Larry Langdon: Career Commitment to ADR Has Paid Off – Outside the Courtroom
Larry with his wife XX
During his 45-year career practicing law, Larry R. Langdon '61 has worked for public and private business, a nonprofit organization, as well as the federal government. He prides himself on the fact that he has rarely seen the inside of a courtroom.
How is this possible? Larry's commitment to the principles of alternative dispute resolution (ADR) – promoting mediation and negotiation as alternatives to litigation – has saved these diverse clients time and money.
OSU's Moritz College of Law has one of the nation's top alternative dispute resolution programs. For more than twenty years, Moritz has trained students to seek creative solutions to resolve disputes. Its Ohio State Journal on Dispute Resolution is the official law journal of the American Bar Association's Section on Dispute Resolution, and is the most cited journal in the field of ADR. Though the ADR program did not exist when Larry went through law school, his work in both public and private business and government stands as a testament to its tactics.
"For many business disputes, going to court is too expensive, too time consuming and too public a forum to deal with complex disputes that a business may encounter," Larry said.

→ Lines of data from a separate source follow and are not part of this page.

Computed values

Q: What does HSE06+BSE give for LiBiTi2O6 (Pmm2, orthorhombic)?
A: The ground-state direct-exciton binding energy is 0.844 eV, the lowest optically allowed excitonic transition energy is 4.162 eV and the BSE refractive index at 589 nm is 2.344.

Task: estimate the HSE06+BSE result for HfSnO4 (I-4m2).
Answer: ground-state direct-exciton binding energy 0.435 eV, lowest optically allowed excitonic transition energy 4.750 eV and BSE refractive index at 589 nm 2.041

Q: What does HSE06+BSE give for LaYTa2O8 (P2) (-2.4% biaxial strain in the (001) plane) (remark: doubtful)?
A: The ground-state direct-exciton binding energy is 0.987 eV, the lowest optically allowed excitonic transition energy is 5.091 eV and the BSE refractive index at 589 nm is 2.187.

Q: What does HSE06+BSE give for ZrGe2O6 (Cm, monoclinic)?
A: The ground-state direct-exciton binding energy is 0.726 eV, the lowest optically allowed excitonic transition energy is 4.955 eV and the BSE refractive index at 589 nm is 2.121.

Task: estimate the HSE06+BSE result for ilmenite-type NaNbO3 (under biaxial strain of +1% in the (0001) plane).
Answer: ground-state direct-exciton binding energy 1.265 eV, lowest optically allowed excitonic transition energy 4.473 eV and BSE refractive index at 589 nm 2.121

Q: What does HSE06+BSE give for Ba2CuO2Br (R-3m, rhombohedral)?
A: The ground-state direct-exciton binding energy is 1.222 eV, the lowest optically allowed excitonic transition energy is 2.748 eV and the BSE refractive index at 589 nm is 2.000.

Q: What does HSE06+BSE give for YVO4 (I41/amd) (-1.5% biaxial strain in the (001) plane)?
A: The ground-state direct-exciton binding energy is 1.002 eV, the lowest optically allowed excitonic transition energy is 3.984 eV and the BSE refractive index at 589 nm is 2.125.
When unstrained YVO4 (zircon type, I41/amd) is measured, the refractive index is 1.98 (at 589 nm, synthetic).

Task: estimate the HSE06+BSE result for KHI2 (C2/c, monoclinic).
Answer: ground-state direct-exciton binding energy 1.267 eV, lowest optically allowed excitonic transition energy 3.829 eV and BSE refractive index at 589 nm 2.136

Task: estimate the HSE06+BSE result for CaB2HfO6 (R-3c, rhombohedral) (under biaxial strain of -3.6% in the (0001) plane).
Answer: ground-state direct-exciton binding energy 1.183 eV, lowest optically allowed excitonic transition energy 5.702 eV and BSE refractive index at 589 nm 1.832

Task: estimate the HSE06+BSE result for RbAsCl3F (P1, triclinic).
Answer: ground-state direct-exciton binding energy 1.762 eV, lowest optically allowed excitonic transition energy 3.075 eV and BSE refractive index at 589 nm 1.909

Task: estimate the HSE06+BSE result for α-cristobalite GeO2 (-1.5% equibiaxial strain in (100), other strain components zero).
Answer: ground-state direct-exciton binding energy 0.862 eV and BSE refractive index at 589 nm 1.800
Experimentally, unstrained GeO2 (quartz, P3121) has a refractive index of 1.735.

Q: What does HSE06+BSE give for Mg5ZnO6 (P-3m1, trigonal) (under 10 GPa)?
A: The ground-state direct-exciton binding energy is 0.668 eV and the BSE refractive index at 589 nm is 1.831.

Task: estimate the HSE06+BSE result for Fr2AgGaF6 (Fm-3m) (-1.5% biaxial strain in the (111) plane).
Answer: ground-state direct-exciton binding energy 2.148 eV and BSE refractive index at 589 nm 1.623

Q: What does HSE06+BSE give for ceria (CeO2) (Fm-3m) (+1.5% uniaxial strain along [001], other dimensions held) (remark: doubtful)?
A: The ground-state direct-exciton binding energy is 0.439 eV, the lowest optically allowed excitonic transition energy is 3.149 eV and the BSE refractive index at 589 nm is 2.770.
In experiments on unstrained CeO2 (fluorite, Fm-3m), the refractive index is 2.2 (infrared).

Q: What does HSE06+BSE give for LiZnPO4 (I-4, tetragonal) (under uniaxial strain of +1% in the [100] direction)?
A: The ground-state direct-exciton binding energy is 1.265 eV, the lowest optically allowed excitonic transition energy is 5.870 eV and the BSE refractive index at 589 nm is 1.695.

Task: estimate the HSE06+BSE result for Li2HfCl6 (P-31m, trigonal) (in the unit cell of Li2HfBr6).
Answer: ground-state direct-exciton binding energy 2.375 eV, lowest optically allowed excitonic transition energy 3.569 eV and BSE refractive index at 589 nm 1.810

Task: estimate the HSE06+BSE result for KRb3Pt2H4 (P-4m2, tetragonal) (uniaxial strain ∥ [100]: -2.4%, transverse dimensions constant).
Answer: ground-state direct-exciton binding energy 1.308 eV and lowest optically allowed excitonic transition energy 1.832 eV

Task: estimate the G0W0+BSE result for CsBrI2 (R-3m).
Answer: ground-state direct-exciton binding energy 1.546 eV and lowest optically allowed excitonic transition energy 3.166 eV

Task: estimate the HSE06+BSE result for WO2Cl2 (Cmcm).
Answer: ground-state direct-exciton binding energy 1.002 eV and lowest optically allowed excitonic transition energy 2.991 eV

Task: estimate the HSE06+BSE result for BaSrMgMoO6 (F-43m, cubic).
Answer: ground-state direct-exciton binding energy 1.140 eV and lowest optically allowed excitonic transition energy 3.068 eV

Task: estimate the HSE06+BSE result for beta-NaN3.
Answer: ground-state direct-exciton binding energy 3.669 eV

Q: What does G0W0+BSE give for RbC2N2Br (C2/m, monoclinic) (under biaxial strain of -2.25% in the (001) plane)?
A: The ground-state direct-exciton binding energy is 3.015 eV, the lowest optically allowed excitonic transition energy is 6.315 eV and the BSE refractive index at 589 nm is 1.568.

Q: What does HSE06+BSE give for Rb2NaAlF6 (P-3m1)?
A: The ground-state direct-exciton binding energy is 1.964 eV, the lowest optically allowed excitonic transition energy is 6.518 eV and the BSE refractive index at 589 nm is 1.390.

Q: What does G0W0+BSE give for delafossite AgAlO2 (R-3m)?
A: The ground-state direct-exciton binding energy is 0.395 eV and the BSE refractive index at 589 nm is 2.341.

Task: estimate the HSE06+BSE result for magnesite (MgCO3).
Answer: ground-state direct-exciton binding energy 3.390 eV, lowest optically allowed excitonic transition energy 5.752 eV and BSE refractive index at 589 nm 1.712
Experimentally, it has a refractive index of 1.65 (magnesite, at 589 nm, mean of the principal indices).

Q: What does HSE06+BSE give for BN (Fmm2, orthorhombic) (under biaxial strain of -1% in the (010) plane)?
A: The ground-state direct-exciton binding energy is 0.729 eV, the lowest optically allowed excitonic transition energy is 5.149 eV and the BSE refractive index at 589 nm is 2.192.
When unstrained BN (F-43m) is measured, the refractive index is 2.1 (300 K, infrared). When unstrained BN (hexagonal, P63/mmc) is measured, the exciton binding energy is 130 meV.

Task: estimate the HSE06+BSE result for SrO4Br2 (Ccce, orthorhombic) (in the unit cell of SrO4Cl2).
Answer: ground-state direct-exciton binding energy 1.843 eV

Task: estimate the HSE06+BSE result for Rb3GaF6 (P-1).
Answer: ground-state direct-exciton binding energy 1.952 eV, lowest optically allowed excitonic transition energy 6.782 eV and BSE refractive index at 589 nm 1.502

Task: estimate the G0W0+BSE result for Sr2HgO2Cl2 (C2/m).
Answer: ground-state direct-exciton binding energy 1.423 eV, lowest optically allowed excitonic transition energy 4.881 eV and BSE refractive index at 589 nm 1.962

Q: What does HSE06+BSE give for TiSb2O6F2 (P-3)?
A: The ground-state direct-exciton binding energy is 1.358 eV, the lowest optically allowed excitonic transition energy is 3.402 eV and the BSE refractive index at 589 nm is 2.036.

Q: What does HSE06+BSE give for θ-Al2O3 (C2/m, monoclinic) (under uniaxial strain of -0.5% in the [010] direction)?
A: The ground-state direct-exciton binding energy is 0.550 eV, the lowest optically allowed excitonic transition energy is 6.337 eV and the BSE refractive index at 589 nm is 1.773.
In the lab, unstrained Al2O3 (R-3c) shows an exciton binding of 0.13 eV (from a model of the critical points, by vacuum ultraviolet spectroscopy). In the lab, unstrained Al2O3 (phase not stated) shows a refractive index of 1.7 (mean value over 0.22-4.5 um).

Q: What does HSE06+BSE give for BaSrWMoO8 (I-4, tetragonal)?
A: The ground-state direct-exciton binding energy is 2.034 eV, the lowest optically allowed excitonic transition energy is 4.684 eV and the BSE refractive index at 589 nm is 1.963.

Nothing demonstrates this better than the four-year period Larry spent at the Internal Revenue Service serving as commissioner for the Large and Mid-Size Business Division from 1999 to 2003, where he instituted dispute resolution processes designed to reduce appeals time.
Larry managed tax compliance for corporate and partnership taxpayers with more than $10 million in assets, paying more than $600 billion in taxes. He recruited an internal and external team of 38 executives and led a nationwide workforce of 6,000, with an annual budget of more than $680 million.
Larry said he told his suitors at the IRS that he only wanted the job if he could make a material difference. That he did.
The Fast Track Settlement appeals system he proposed cut appeal times by ninety percent, from an average of 780 days to a mere 70 days. He also introduced innovative issue management strategies such as the Pre-Filing Agreement Program and the Industry Issue Resolution Program.
"'Witnesses and documents don't get better with age,'" Larry said a colleague once told him. "When I came in, there were some audits as old as 14 years. It is important for taxpayers that the appeals process moves quickly, and it's better to resolve them by administrative process, rather than in court."
Prior to going to work for the government, Larry spent 22 years with Hewlett-Packard, starting in 1978, where he served primarily as vice president of tax, licensing and customs. It was a time period that gave him a front row seat to the burgeoning Silicone Valley scene.
"I came to Hewlett Packard at a time when I was able to work directly with Bill Hewlett and Dave Packard. When I got there it already was a $1.4 million company, with 35 percent annual growth. It was a good time to be part of that business team," Larry said.
It was an opportunity that not only allowed Larry to build his wealth within a successful company, but also gave him a great environment in which to raise his family and to be involved in volunteer groups.
Since leaving his position at the IRS, he took a job as partner and director of global tax practice for Mayer, Brown, Rowe & Maw – his first time working in a law firm.
"I thought I was at retirement age," he said with a laugh, but fourteen firms began vying for his services as soon as he left the IRS. He settled on Mayer Brown because the Chicago firm's Palo Alto, Calif. office was close to his family's long-time home. He serves as a jack-of-all-trades, working with lawyers from around the firm on tax-related cases.
In all the cases he has participated in since joining the firm, not one has gone to litigation. "Some people might view that as a negative," he said. "I see it as a badge of honor." No doubt it's a career that will serve as a great example to aspiring students in the Moritz alternative dispute resolution program.